Monthly Archives: March 2013

Better than Takeout Part 2–Pad Thai


As I mentioned in my last post, we had quite the homemade Thai feast on Sunday night.  In addition to eating summer rolls, we also scarfed down some delicious Pad Thai.


I have actually tried to  make Pad Thai before.  One time, I used a high quality bottled sauce and another I just tried to wing it using ingredients that reminded me of the flavor of Pad Thai.  Both turned out okay, but they didn’t make for recipes that I wanted to make over and over in lieu of Pad Thai my favorite takeout place.


In preparation for our “better than takeout” night for Sunday dinner, I decided that I wanted to go really authentic and create a dish that would make me forget about takeout.  This recipe definitely achieved that goal.  I studied a lot of Pad Thai recipes in cookbooks and online and found that the main component connecting them all was tamarind.

Tamarind comes from the tamarind tree (duh) which produces an edible, pod-like fruit that tastes both sour and slightly sweet when cooked.  If you can find it, use pre-made tamarind juice in this recipe, it cuts down on the prep time significantly.  Tamarind paste will also work.  Unfortunately, I was unable to find either at Whole Foods (an Asian grocery store would carry both though), so I had to purchase raw tamarinds and make my own juice.


The process of extracting the juice isn’t actually difficult, it just takes longer than opening a jar would!  Whatever kind of tamarind you can find, go for it, just don’t exclude it because it gives the Pad Thai sauce that tangy, slightly sour taste.  The other elements of the sauce – fish sauce and brown sugar – also contribute to the delicious taste of the sauce.


Just as a fair warning, although fish sauce is delicious in the end product, it is pretty stinky while it is being cooked.  I am not a fan of fish sauce on its own, but when its combined with the other ingredients and poured over the rice noodles, it becomes an integral and amazing flavor contributor.

I made my Pad Thai with both Chicken and Tofu which is the combo offered at my favorite Thai restaurant.  If you don’t want to add the meat, use all tofu for a delicious vegetarian entrée.  In addition to the tofu and chicken, I included beaten eggs, peanuts, bean sprouts, scallions, lots of lime juice and ground allepo chili peppers (a medium hot chili that worked great in this dish – any ground chili of your choice would work great though).

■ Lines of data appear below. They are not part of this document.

Relaxed surfaces of LiScPd2Te2 (I-42d)

Miller indices refer to the conventional cell with roughly a = 6.3 Å, c = 12.6 Å. A slab's termination, or an adsorbate's site, needn't be the most stable one. Unless it was free, the lattice is the bulk crystal's, which may come from another functional.

A (101) slab with H added as an adsorbate (1 H, 8 Li, 16 Pd, 8 Sc and 16 Te atoms), relaxed in RPBE with the first 35 atoms held:
49
Lattice="6.4322 0 0 0 14.3686 0 0 0 26.4035" pbc="T T F"
Pd 4.652 11.963 6.624
Te 3.028 9.892 6.798
Te 0.037 3.037 6.927
Li 0.016 10.054 7.229
Li 2.879 3.153 7.331
Pd 1.594 0.818 7.827
Pd 4.818 7.88 7.793
Te 0.078 12.962 8.233
Te 3.2 5.74 8.274
Sc 0.072 5.622 8.402
Sc 3.217 12.888 8.461
Pd 4.868 3.643 9.157
Pd 1.717 10.79 9.152
Sc 3.247 8.634 9.75
Sc 0.027 1.508 9.758
Te 3.288 1.466 9.841
Te 0.048 8.635 9.786
Pd 4.921 13.678 10.425
Pd 1.624 6.494 10.453
Li 3.224 4.35 11.213
Li 0.056 11.507 11.237
Te 0.041 4.356 11.286
Te 3.298 11.537 11.279
Pd 4.777 9.314 11.938
Pd 1.561 2.168 11.965
Te 3.257 7.126 12.617
Te 0.082 14.314 12.624
Li 0.007 7.132 12.691
Li 3.272 14.344 12.666
Pd 4.84 4.988 13.451
Pd 1.704 12.173 13.479
Te 3.264 2.847 14.117
Te 0.072 10.016 14.063
Sc 3.244 9.974 14.145
Sc 0.031 2.848 14.153
Pd 4.936 0.722 14.808
Pd 1.686 7.831 14.773
Te 0.01 5.736 15.547
Sc 0.039 12.998 15.481
Te 3.337 12.908 15.606
Sc 3.363 5.807 15.685
Pd 4.823 10.682 16.069
Pd 1.686 3.689 16.2
Li 6.086 8.301 16.563
Li 3.622 2.194 17.022
Te 3.265 8.499 16.977
Te 6.366 1.654 17.06
H 3.067 4.312 17.16
Pd 1.567 13.987 17.201

A (101) slab with H added as an adsorbate (1 H, 8 Li, 16 Pd, 8 Sc and 16 Te atoms, net moment 0.7 μB), relaxed in RPBE with the first 35 atoms held:
49
Lattice="6.4322 0 0 0 14.3686 0 0 0 26.4035" pbc="T T F"
Pd 4.652 11.963 6.624
Te 3.028 9.892 6.798
Te 0.037 3.037 6.927
Li 0.016 10.054 7.229
Li 2.879 3.153 7.331
Pd 1.594 0.818 7.827
Pd 4.818 7.88 7.793
Te 0.078 12.962 8.233
Te 3.2 5.74 8.274
Sc 0.072 5.622 8.402
Sc 3.217 12.888 8.461
Pd 4.868 3.643 9.157
Pd 1.717 10.79 9.152
Sc 3.247 8.634 9.75
Sc 0.027 1.508 9.758
Te 3.288 1.466 9.841
Te 0.048 8.635 9.786
Pd 4.921 13.678 10.425
Pd 1.624 6.494 10.453
Li 3.224 4.35 11.213
Li 0.056 11.507 11.237
Te 0.041 4.356 11.286
Te 3.298 11.537 11.279
Pd 4.777 9.314 11.938
Pd 1.561 2.168 11.965
Te 3.257 7.126 12.617
Te 0.082 14.314 12.624
Li 0.007 7.132 12.691
Li 3.272 14.344 12.666
Pd 4.84 4.988 13.451
Pd 1.704 12.173 13.479
Te 3.264 2.847 14.117
Te 0.072 10.016 14.063
Sc 3.244 9.974 14.145
Sc 0.031 2.848 14.153
Pd 1.648 7.835 14.742
Pd 4.917 0.691 14.755
Sc 3.306 5.866 15.506
Sc 0.04 13.004 15.473
Te 6.414 5.751 15.627
Te 3.286 12.909 15.624
Pd 1.633 3.647 16.093
Pd 4.815 10.696 16.062
Li 6.109 8.349 16.589
Te 6.346 1.55 16.992
Te 3.254 8.469 16.958
Li 3.519 1.498 17.12
Pd 1.735 14.055 17.391
H 2.546 0.664 18.539

A (101) slab with H added as an adsorbate (1 H, 8 Li, 16 Pd, 8 Sc and 16 Te atoms), relaxed in RPBE with the first 35 atoms held:
49
Lattice="6.4322 0 0 0 14.3686 0 0 0 26.4035" pbc="T T F"
Pd 4.652 11.963 6.624
Te 3.028 9.892 6.798
Te 0.037 3.037 6.927
Li 0.016 10.054 7.229
Li 2.879 3.153 7.331
Pd 1.594 0.818 7.827
Pd 4.818 7.88 7.793
Te 0.078 12.962 8.233
Te 3.2 5.74 8.274
Sc 0.072 5.622 8.402
Sc 3.217 12.888 8.461
Pd 4.868 3.643 9.157
Pd 1.717 10.79 9.152
Sc 3.247 8.634 9.75
Sc 0.027 1.508 9.758
Te 3.288 1.466 9.841
Te 0.048 8.635 9.786
Pd 4.921 13.678 10.425
Pd 1.624 6.494 10.453
Li 3.224 4.35 11.213
Li 0.056 11.507 11.237
Te 0.041 4.356 11.286
Te 3.298 11.537 11.279
Pd 4.777 9.314 11.938
Pd 1.561 2.168 11.965
Te 3.257 7.126 12.617
Te 0.082 14.314 12.624
Li 0.007 7.132 12.691
Li 3.272 14.344 12.666
Pd 4.84 4.988 13.451
Pd 1.704 12.173 13.479
Te 3.264 2.847 14.117
Te 0.072 10.016 14.063
Sc 3.244 9.974 14.145
Sc 0.031 2.848 14.153
Pd 4.929 0.694 14.769
Pd 1.64 7.904 14.775
H 4.685 7.718 14.924
Sc 3.633 6.32 15.549
Sc 0.017 12.965 15.456
Te 0.135 5.705 15.577
Te 3.282 12.936 15.615
Pd 1.495 3.425 16.137
Pd 4.801 10.765 16.079
Li 5.776 8.289 16.319
Li 3.136 1.351 16.635
Te 6.264 1.451 17.137
Te 3.053 8.742 17.11
Pd 1.457 13.755 17.371

A (101) slab (8 Li, 16 Pd, 8 Sc and 16 Te atoms), relaxed in RPBE with the first 35 atoms held:
48
Lattice="6.4322 0 0 0 14.3686 0 0 0 26.4035" pbc="T T F"
Pd 4.652 11.963 6.624
Te 3.028 9.892 6.798
Te 0.037 3.037 6.927
Li 0.016 10.054 7.229
Li 2.879 3.153 7.331
Pd 1.594 0.818 7.827
Pd 4.818 7.88 7.793
Te 0.078 12.962 8.233
Te 3.2 5.74 8.274
Sc 0.072 5.622 8.402
Sc 3.217 12.888 8.461
Pd 4.868 3.643 9.157
Pd 1.717 10.79 9.152
Sc 3.247 8.634 9.75
Sc 0.027 1.508 9.758
Te 3.288 1.466 9.841
Te 0.048 8.635 9.786
Pd 4.921 13.678 10.425
Pd 1.624 6.494 10.453
Li 3.224 4.35 11.213
Li 0.056 11.507 11.237
Te 0.041 4.356 11.286
Te 3.298 11.537 11.279
Pd 4.777 9.314 11.938
Pd 1.561 2.168 11.965
Te 3.257 7.126 12.617
Te 0.082 14.314 12.624
Li 0.007 7.132 12.691
Li 3.272 14.344 12.666
Pd 4.84 4.988 13.451
Pd 1.704 12.173 13.479
Te 3.264 2.847 14.117
Te 0.072 10.016 14.063
Sc 3.244 9.974 14.145
Sc 0.031 2.848 14.153
Pd 1.651 7.838 14.747
Pd 4.934 0.693 14.752
Sc 6.431 12.962 15.442
Sc 3.288 5.862 15.5
Te 6.416 5.741 15.631
Te 3.292 12.892 15.671
Pd 1.605 3.606 16.107
Pd 4.808 10.669 16.073
Li 6.098 8.332 16.577
Li 3.231 1.425 16.673
Te 3.253 8.449 16.977
Te 6.245 1.591 17.102
Pd 1.432 13.884 17.284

Even though there are a lot of steps to this recipe, I really hope you end up making it. It is SO worth it.  Initially, I thought I made way too big of a portion for the four of us that were eating, but we managed to get through it because this Pad Thai is just that good!

Better than Takeout Pad Thai – Serves 4 (inspired by this recipe)


Pad Thai Sauce (makes 1 cup of sauce, you will have leftovers):

  • 1 cup tamarind juice*
  • 1 cup plus 3 TB brown sugar
  • 1 cup water
  • 1/2 cup fish sauce

Pad Thai:

  • 1/4 vegetable oil
  • 1 1/2 TB garlic, minced (about 4 gloves)
  • 6-8 ounces chicken breast, sliced (I suggest about 1 1/2 breasts)
  • 1 block extra firm tofu, baked and chopped into large pieces**
  • 14 ounces (1 package) dried rice noodles (soaked in cold water for 60 minutes and drained)
  • water
  • 3 eggs, scrambled
  • 1 TB ground hot chilies
  • 1/2 cup peanuts, chopped
  • 2 cups bean sprouts (1 1/2 cups in pad thai, 1/2 cup for topping)
  • 1 cup scallions
  • 4 limes – 2 for juicing, 2 for garnish
  • 1/3 cup Pad Thai Sauce (see above)
  • S+P to taste
  • Juice of 2 limes

*If making tamarind juice by hand, purchase 1/2 lb of fresh tamarind.  Boil the tamarind in enough water so that they are covered, for 20-30 minutes or until the pods start to break.  Remove the tamarind with approximately 1/2 of the cooking liquid and mash it into a fine paste.  Drain the liquid you mashed the tamarind with, plus the cooking liquid through a fine mesh sieve.  Allow the tamarind pulp to sit in the sieve and juice for 10-15 minutes.  Drain once more through a sieve and you have tamarind juice!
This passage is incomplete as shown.